If a nuclear plant goes down, as Sizewell B did for seven months last year, it doesn’t produce a single megawatt of power, but during that time our wind turbines produced enough electricity for nearly 800,000 homes.
No-one suggests that wind is the whole solution, but alongside nuclear, clean coal and gas it should continue to be part of the solution to the massive energy security and low carbon challenges we face as a nation.
However, to do so, it needs more democratic legitimacy than it has today and it is our intention to ensure that happens.
The planning system does have safeguards in place to protect communities from unacceptable developments. We have already started to review the issues which often cause concern to local communities – such as the assessment of noise and the flickering effect when the blades rotate.
And now we must go much further.
Wind turbines should be positioned where the wind resource is strongest. So this year we are bringing forward a full review of the funding mechanism, so we can ensure that subsidies will not make it attractive to put windfarms in unsuitable locations. Onshore wind is by far the cheapest large-scale renewable energy source and without it, our electricity bills would have to go up. But the funding mechanism must reflect reductions in costs.

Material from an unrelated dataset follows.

Values estimated by a neural network for possibly hypothetical materials (not first-principles results):

ML-HSE06 + spin-orbit coupling run on GaAs0.5625P0.4375/In0.5Al0.5P on GaAs(001) (remark: this method failed a lab check) finished: hole barrier from the first layer into the second = 0.6 eV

The cost of grid connections also means there is an incentive to put windfarms closest to where the electricity is needed, rather than where the wind is strongest. That is why Ofgem’s fundamental review of the way in which transmission charges are levied is so important. It is also why the Government made clear at the start of Ofgem’s review that the transmission charging regime must deliver security of supply as well as low carbon generation. It is Government’s responsibility to ensure that the charges consumers’ pay for renewable energy should be used as efficiently as possible.
Most important of all, there needs to be a new relationship between wind farms and the communities which host them. At present, too often a community can see what it will lose by having a windfarm in its midst, but it cannot see what it gains.

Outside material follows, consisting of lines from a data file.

Output of a DFT surrogate for possibly hypothetical materials (not simulated directly)

ML-r²SCAN run on TiIr–AlAs(001) interface finished: interface energy = 0.9 J/m^2
ML-r²SCAN run on Ni8B2As (P4/mmm, no. 123) finished: formation energy = -0.2 eV atom⁻¹
ML-r2SCAN+U run on NiAl2SiO6 (R3) finished: estimated VBM–CBM gap = 4.3 eV
ML-r²SCAN run on Ag4Se4Al3 (Immm, no. 71) finished: plasma frequency = 3.1 eV
ML-HSE06 run on zinc indium sulfide (ZnIn2S4) (I-4, no. 82), sulfur vacancy (V_S) (remark: further charges may be stable) finished: E(0/-) - E_VBM = 2.6 eV
ML-HSE06 run on non-crystalline AsTe3 (remark: a learned potential made the glass) finished: estimated band gap excluding tail states = 1.2 eV
ML-HSE06 run on sodium cadmium chloride (NaCdCl3) (Pnma, no. 62) finished: estimated VBM–CBM gap = 5.0 eV
ML-r²SCAN run on non-crystalline Si-Ga-Ti-O (cation ratio Si:Ga:Ti = 47:42:11) (remark: a learned potential made the glass) finished: low-frequency dielectric constant = 7.1
ML-r²SCAN run on tantalum niobium tin boride (Ta3Nb4Sn4B2) (C2/m, no. 12), (20-1)-oriented surface finished: electron work function = 4.5 eV
ML-r²SCAN run on gallium ruthenium oxide (Ga4Ru3O12) (P21/c, no. 14) finished: estimated VBM–CBM gap = 0.2 eV
an ML model of the study of a defect (r2SCAN+rVV10, against HSE06's band edges) run on titanium sulfide (TiS3) (P21/m, no. 11), hydrogen interstitial (H_i) (remark: further charges may be stable) finished: defect formation energy (DFE) with EF at the center of the band gap, under defect-favoring growth conditions = 1.4 eV
ML-HSE06 + SOC run on Al0.0625Ga0.9375P0.625Sb0.375/AlGaAs (18.75% Al) on a (001) InP substrate (remark: this method failed a lab check) finished: barrier height for holes going from the first layer to the second layer = 0.2 eV
ML-r²SCAN run on CaCu5-type Pt5Sr (11-21) surface finished: surface energy γ = 1.6 J/m^2
ML-r2SCAN with HSE06's shift run on non-crystalline Zn-B-Al-O (cation ratio Zn:B:Al = 56:26:18) (remark: a learned potential made the glass; this method failed a lab check) finished: estimated Tauc gap = 3.6 eV
ML-r²SCAN run on zinc palladium oxide (ZnPdO3) (R3c, no. 161) (remark: without LO-TO splitting) finished: top zone-centre optical mode = 642 cm^-1
ML-HSE06 + SOC run on InGaN (12.5% In)/ZnO on a (0001) GaN substrate (remark: this method failed a lab check) finished: barrier height for electrons going from the first layer to the second layer = 0.0 eV
ML-r²SCAN run on tin bismuth platinum selenide (SnBi8Pt7Se15) (I4/mcm, no. 140) (remark: without LO-TO splitting) finished: top zone-centre optical mode = 221 cm^-1
ML-r2SCAN with HSE06 band edges run on NaSbF6 (R-3), interstitial F (remark: further charges may be stable) finished: E(+/0) - E_VBM = 1.4 eV
ML-r2SCAN+rVV10 run on non-crystalline Sc41.4B4.1O27.3N27.3 (remark: a learned potential made the glass) finished: mass density = 3.7 g/cc
ML-r2SCAN+rVV10 run on non-crystalline Zr21.3La19.7O33.1N26 (remark: a learned potential made the glass) finished: mass density = 5.8 g/cc
ML-HSE06 run on RbSrP3O9 (P-1, no. 2) finished: estimated VBM–CBM gap = 7.3 eV
ML-r²SCAN run on strontium lanthanum bismuth oxide (Sr2LaBiO6) (P21/c, no. 14), 300 K finished: κ_lat without phonon-isotope scattering = 2.0 W m-1 K-1
ML-r2SCAN+rVV10 run on Os(0001) deposited on GeO2(101) (rutile type) (remark: this method failed a lab check) finished: W_sep = 2.0 J/m^2
ML-r²SCAN run on HfAl (Pnma) finished: shear modulus μ = 78 GPa
ML-HSE06+D3 run on Cs2MoS4 (P21/m) finished: estimated VBM–CBM gap = 2.6 eV
ML-r2SCAN+rVV10 with HSE06 band edges run on Fddd TiSi2(111) on Fm-3m BaF2(110) (remark: this method failed a lab check) finished: Ec − EF at the interface = 3.2 eV
ML-r²SCAN run on In4Nd2La2CaSrF4 (P2/m, no. 10) finished: formation energy = -2.1 eV atom⁻¹
ML-r2SCAN+rVV10 run on In (0001) surface (P63/mmc, no. 194) finished: electron work function = 4.0 eV
ML-HSE06 run on Y2Se2S (131) surface (C2/m, no. 12), from the bulk band edges finished: IP = 5.8 eV
ML-r²SCAN run on non-crystalline Hf18.4Sc8.4Al7.2Zr6O36N24 (remark: a learned potential made the glass) finished: low-frequency dielectric constant = 22
ML-HSE06 run on In3AsP2 (Cc, no. 9), carbon at the phosphorus position (C_P) (remark: further charges may be stable) finished: E(+/0) - E_VBM = 0.0 eV
ML-r2SCAN+rVV10 run on Ag2GeSeS2 (100) surface (Cmc21, no. 36) finished: surface energy γ = 0.3 J/m^2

Our localism proposals will mean that communities – through their elected councillors – will decide for themselves how they should develop. The top-down targets and requirements are going, so they will need a much clearer understanding of the benefits they will receive. That is why we also want to see direct financial benefits through greater community ownership of windfarms and why we have committed that business rates should be kept locally for renewable energy developments. The Localism Bill also ensures developers and local communities talk to each other much earlier so local needs can be factored in as proposals shape up and local benefits – such as new jobs and new skills training – can be built into proposals for development. Wind developers are about to publish their own standards on working with communities and I welcome these.
The Government believes windpower has an important contribution to make both to our energy security and to our low carbon goals, but it should not be imposed on unwilling communities outside of a full and proper democratic process. These changes will address the democratic deficit in wind power.